UT - Delegation split on new farm bill
Mark Walker - San Diego’s members of the House of Representatives were divided Wednesday on whether to approve the nation’s new nearly $1 trillion farm bill, one that cuts food stamps by about $8 billion over the next decade.
The measure ultimately passed 251-166 with Democratic Reps. Juan Vargas and Scott Peters and Republican Duncan Hunter voting against it while Democrat Susan Davis and Republican Darrell Issa voted in favor.
Vargas, whose district includes all of Imperial County and its massive agricultural lands, said he voted against the bill because of the cuts to the food stamp program known as the Supplemental Nutritional Assistance Program or SNAP.

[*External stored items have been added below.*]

Computed values

Q: What does G0W0 with spin-orbit coupling give for AgCdAlTe3 [Cm, #8]?
A: The calculated bandgap is 1.46 eV.

Task: estimate the DFT (r2SCAN) result for Ga2Ge2O7 [P2_1/c, #14].
Answer: calculated bandgap 3.25 eV

Task: estimate the hybrid DFT (HSE06) result for ZnSO4 [F-43m].
Answer: calculated bandgap 6.50 eV

Q: What does hybrid DFT (HSE06) give for CaCrF6 [R-3, #148]?
A: The calculated bandgap is 3.32 eV.

Q: What does hybrid DFT (HSE06) give for cubic calcium hexafluorozirconate?
A: The calculated bandgap is 9.26 eV.

Q: What does hybrid DFT (HSE06) give for MgBe2P2 [P-3m1, #164]?
A: The calculated bandgap is 1.29 eV.

Q: What does hybrid DFT (HSE06) give for ZnInAsTe [R3m, #160]?
A: The calculated bandgap is 1.02 eV.

Q: What does hybrid DFT (HSE06) give for Mn2Sn3O8 [P63mc]?
A: The calculated bandgap is 1.73 eV.

Task: estimate the GW (G0W0 from HSE06) result for Tl2Sr2O5 [Ima2, #46] (start: HSE06).
Answer: calculated bandgap 0.91 eV

Task: estimate the DFT (r2SCAN) result for Rh4InAs3 [Pm, #6].
Answer: calculated bandgap 0.00 eV

Q: What does hybrid DFT (HSE06) give for half-Heusler ScPdSb [F-43m]?
A: The calculated bandgap is 0.47 eV.
Measurements on it find a band gap of 0.23 eV.

Task: estimate the DFT (r2SCAN) result for Suzuki-type Li6MgBr8 [Fm-3m].
Answer: calculated bandgap 5.57 eV

Task: estimate the hybrid DFT (HSE06) result for MgInGaTe4 [I-4, #82].
Answer: calculated bandgap 2.14 eV

Q: What does hybrid DFT (HSE06) give for FeTi2O5 [Cmcm]?
A: The calculated bandgap is 2.03 eV.

Task: estimate the hybrid DFT (HSE06) result for BaBe2(PO4)2 [P-3m1, #164].
Answer: calculated bandgap 6.85 eV

Task: estimate the hybrid DFT (HSE06) result for Ca2SbH [Cmcm, #63].
Answer: calculated bandgap 1.49 eV

Task: estimate the DFT (r2SCAN) result for PdAu3In [Cmcm].
Answer: calculated bandgap 0.00 eV

Q: What does hybrid DFT (HSE06) give for AlAsO4 (aluminium arsenate) [I-4, #82]?
A: The calculated bandgap is 6.61 eV.

Q: What does DFT (r2SCAN) give for chromium gallium carbide MAX phase [P6_3/mmc, #194] (spin polarization neglected)?
A: The calculated bandgap is 0.00 eV.
Experimentally, Cr2GaC (Cr2AlC type, P63/mmc) has a band gap of 0 eV (a metal, no gap).

Task: estimate the hybrid DFT (HSE06) result for monazite-type CaSeO4 [P21/c].
Answer: calculated bandgap 5.85 eV

Q: What does r2SCANh give for Mg2GeO4 (magnesium orthogermanate) [Fd-3m, #227]?
A: The calculated bandgap is 5.15 eV.
Experiment gives Mg2GeO4 (spinel, Fd-3m) an optical gap of 5.1 eV (film, spectroscopic ellipsometry).

Task: estimate the hybrid DFT (HSE06) result for Zn2SiO4 [I-42d].
Answer: calculated bandgap 4.74 eV
Experimentally, Zn2SiO4 (willemite, R-3) has a band gap of 5.4 eV.

Task: estimate the hybrid DFT (HSE06) result for Li5Fe5Ti2O12 [P1, #1].
Answer: calculated bandgap 1.74 eV

Task: estimate the r2SCAN+rVV10 result for urea (CH4ON2) [P-42_1m, #113].
Answer: calculated bandgap 5.50 eV
When CH4ON2 (P-421m) is measured, the optical gap is 6.18 eV (optical data).

Task: estimate the hybrid DFT (HSE06) result for Ag2MgGeS4 [I-4].
Answer: calculated bandgap 2.45 eV

Task: estimate the hybrid DFT (HSE06) result for GaSI [Pnnm].
Answer: calculated bandgap 1.92 eV

Q: What does hybrid DFT (HSE06) give for palmierite-type barium orthophosphate?
A: The calculated bandgap is 7.00 eV.

Q: What does PBE0 give for AgAlSiO4 [P63]?
A: The calculated bandgap is 4.66 eV.

Q: What does r2SCAN+rVV10 give for GaSiAs [Imm2, #44]?
A: The calculated bandgap is 1.13 eV.

Q: What does DFT (r2SCAN) give for Ba3AlP3 [Cmce, #64]?
A: The calculated bandgap is 0.98 eV.

Task: estimate the hybrid DFT (HSE06) result for YMgIn [P-62m].
Answer: calculated bandgap 0.00 eV

Task: estimate the hybrid DFT (HSE06) result for rock-salt GaP [Fm-3m].
Answer: calculated bandgap 0.00 eV
As measured, GaP (F-43m) has a band gap of 2.26 eV (approximate).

“I could not in good conscious support a bill that attempts to balance the nation’s budget on the backs of our seniors, children, and veterans," he said. "The farm bill cuts more than $8 billion from SNAP, forcing those who are already struggling in this economy to face further hardship.”
The first-term lawmaker said he worked to ensure the bill includes funding for food banks and provisions supporting California’s specialty crops, expanding agricultural exports and protecting rural housing.
Davis said she will be among lawmakers working other avenues to make sure families that rely on food stamps get what they need.
“At the same time, this was a good, bipartisan effort with a number environmental programs included, mainly conservation efforts to protect our nation’s soil, water and wildlife resources, as well as strong investments in renewable and bio-energy programs,” David said. “It also improves how we put food on our tables by encouraging local food systems and sustainable practices in organic and healthy food production."
Peters said the bill that establishes the federal government’s farm policies for the next five years provides too many giveaways, resulting in his “no” vote.
“In short, today’s farm bill had too many subsidies for wealthy farmers, and not enough help for needy families and children who don’t have enough to eat,” he said.
The package incorporates a number of provisions he supports, including investments in new sources of energy from such as biofuel and algae as well as energy efficiency programs but still couldn't win his backing.
Hunter spokesman Joe Kasper said the Alpine Republican voted against it because of its price tag.
“The final product was nowhere close to the original House bill, from spending cuts to verifications for foods stamp eligibility,” Kasper said. “One trillion dollars ... is hard to justify and that kind of spending without substantive reform is simply throwing more good money after bad.”
Issa spokesman Frederick Hill said his boss supported it because of it reduces overall farm program spending, depending on the estimate, by between $16 billion and $23 billion over its five-year lifetime and puts more emphasis on fraud in the food stamp program.
In San Diego County, the head of the local Farm Bureau, Eric Larson, has said the bill is particularly important for the research dollars it provides.